ChainIndexer: make epoch validation more comprehensive
rvagg opened this issue · 3 comments
Currently we are just comparing counts of things, assuming that if we have the right number of messages, events and event entries, then the epoch is properly indexed. This isn't necessarily true and it would be good to validate in more detail. Events are particularly hard since there is a lot of data to be fetched and compared. We already have the data from the blockstore though, so that's not an additional expense (we need to load an entire AMT just to get its length so we know what size to compare).
SQLite has some sha3
functionality. It's not clear to me if these are available programatically or if they are only available on the sqlite3
cli. If they are available programatically then we could generate hashes of specific columns in the database and compare that digest to a locally generated digest of the same fields. A select over event fields: emitter, event_index, message (cid?), and the associated event_entry fields: indexed, flags, key, codec, and maybe even value to do the whole lot, and then a sha3 of the results. Attempting to reconstruct this locally would be an interesting exercise.
Unfortunately this would tie us to SQLite functionality, so if we made the database pluggable we'd want to abstract this away somehow so that we can do something similar for another database.
Or, alternatively: just do a bulk select and compare everything in one go.
Another proposal that was raised at one point for this was to recalculate the AMT root of each of the messages' events and compare that to what the receipt says. That way we wouldn't even need to load the AMT from the blockstore and it may end up being more efficient. In theory we should have everything we need to do a lossless reconstruction.
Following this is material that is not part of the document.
and 0.048 without."}}, "r²SCAN+rVV10": {"outcomes": {"50 to 275 °C": "no growth of TiSi2", "300 to 425 °C": "self-limited growth", "450 to 500 °C": "etching", "525 to 650 °C": "etching; a dose converts or removes nearly all of the main solid within reach, so the amounts may depend on that assumed depth"}, "°C": [100, 150, 200, 250, 300, 350, 400], "Ti in a cycle": [0, 0, 0, 0.033, 0.22, 0.95, 0.81], "Si in a cycle": [0.0051, 0, 0, 0.066, 0.44, 1.9, 1.6], "Ti from the precursor alone": [0, 0.005, 0, -0.015, -0.012, "etches all within reach", "etches all within reach"], "still_changing_in_the_last_cycle": "75 to 100 °C", "at_275_°C_where_the_cycles_give_no_growth": {"left_on_each_nm2": {"Si*": 13, "I*": 6.0, "SiI*": 0.78}, "most_limiting_step": "SiI2* → SiI2(g), in the dose and purge of SiH4. Its barrier on the bare face is 2.58 eV. Made ten times faster both ways, it raises the growth a few cycles later from 0.095 to 0.2, the most of 8 tried that pile up no residue. Over the last 20 of 200 more cycles the mean growth is 0.2 with that haste, and 0.095 without."}}, "optB88-vdW": {"outcomes": {"50 to 200 °C": "no growth of TiSi2", "225 to 450 °C": "self-limited growth", "475 to 525 °C": "self-limited growth; a dose converts or removes nearly all of the main solid within reach, so the amounts may depend on that assumed depth", "550 to 650 °C": "etching; a dose converts or removes nearly all of the main solid within reach, so the amounts may depend on that assumed depth"}, "°C": [100, 150, 200, 250, 300, 350, 400], "Ti in a cycle": [0, 0, 0.046, 0.4, 0.65, 0.94, 1.8], "Si in a cycle": [0, 0, 0.092, 0.81, 1.3, 1.9, 3.5], "Ti from the precursor alone": [0.0086, 0, 0, 0, -0.005, -0.026, "etches all within reach"], "still_changing_in_the_last_cycle": "75 to 100 and 175 °C", "at_200_°C_where_the_cycles_give_no_growth": {"left_on_each_nm2": {"Si*": 12, "I*": 6.3, "SiI*": 0.97}, "most_limiting_step": "SiI2* → SiI2(g), in the dose and purge of SiH4. Its barrier on the bare face is 2.27 eV. Made ten times faster both ways, it raises the growth a few cycles later from 0.046 to 0.12, the most of 6 tried that pile up no residue. Over the last 20 of 200 more cycles the mean growth is 0.11 with that haste, and 0.046 without."}}, "RPBE": {"outcomes": {"50 to 400 °C": "no growth of TiSi2", "425 to 450 °C": "etching", "475 to 525 °C": "no growth of TiSi2", "550 to 575 °C": "self-limited growth, off the film's composition", "600 to 625 °C": "self-limited growth; a dose converts or removes nearly all of the main solid within reach, so the amounts may depend on that assumed depth", "650 °C": "self-limited growth"}, "°C": [100, 150, 200, 250, 300, 350, 400], "Ti in a cycle": [0, 0, -0.013, -0.014, -0.028, -0.069, -0.11], "Si in a cycle": [0, 0, 0, -0.028, -0.055, -0.14, -0.22], "Ti from the precursor alone": [0, 0, -0.011, -0.014, -0.026, "etches all within reach", "etches all within reach"], "still_changing_in_the_last_cycle": "200 °C", "at_400_°C_where_the_cycles_give_no_growth": {"left_on_each_nm2": {"Si*": 3.8, "I*": 0.069}}}, "rev-vdW-DF2, if every adsorbate crowds every other": {"50 to 275 °C": "no growth of TiSi2", "300 to 425 °C": "self-limited growth", "450 to 650 °C": "no growth of TiSi2"}, "rev-vdW-DF2, if a metal atom can join or leave the film with one halogen, as at a kink": {"50 to 200 °C": "no growth of TiSi2", "225 to 525 °C": "self-limited growth", "550 °C": "self-limited growth; a dose converts or removes nearly all of the main solid within reach, so the amounts may depend on that assumed depth", "575 °C": "no growth of TiSi2; a dose converts or removes nearly all of the main solid within reach, so the amounts may depend on that assumed depth", "600 to 650 °C": "etching; a dose converts or removes nearly all of the main solid within reach, so the amounts may depend on that assumed depth"}}, "one_simulated_cycle": {"about": "Cycle 3 of rev-vdW-DF2's simulation at 325 °C, on each nm². Only the largest amounts are given.", "doses": [{"dose": "TiI4", "gases_given_off_less_taken_up": {"SiI2(g)": 1.7, "TiI4(g)": -1.2, "I2(g)": 0.014, "TiI3(g)": 0.0068}, "left_after_its_purge": {"Si*": 9.7, "I*": 5.1, "SiI*": 0.92}, "change_in_solids": {"TiSi2(s)": 1.2}}, {"dose": "SiH4", "gases_given_off_less_taken_up": {"H2(g)": 9.7, "SiH4(g)": -4.8, "SiI2(g)": 0.69}, "left_after_its_purge": {"Si*": 15, "I*": 4.6}, "change_in_solids": {}}]}, "simulated_window_up_to_400_°C": {"rev-vdW-DF2": "225 to 400 °C", "r²SCAN+rVV10": "300 to 400 °C", "optB88-vdW": "225 to 400 °C", "RPBE": "none", "agreement": "The functionals disagree on whether there is one.", "rev-vdW-DF2, if every adsorbate crowds every other": "300 to 400 °C", "rev-vdW-DF2, if a metal atom can join or leave the film with one halogen, as at a kink": "225 to 400 °C"}}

The only catch I see is that in ChainIndexer, as in the prior event storage code, we skip over any event where we can't look up the address for the actor ID. I don't know if in practice we have any epochs where this has ever happened, but it's a possibility in the code that such an event won't be stored.
I finally decided to investigate the practicality of AMT comparison: #12571
Still some issues with addresses to resolve, and it's unfortunately slower than just counting, which I didn't expect but I also think some of that may be due to using the RPC from lotus-shed and it may be quicker when done in-process.
Closed by #12632.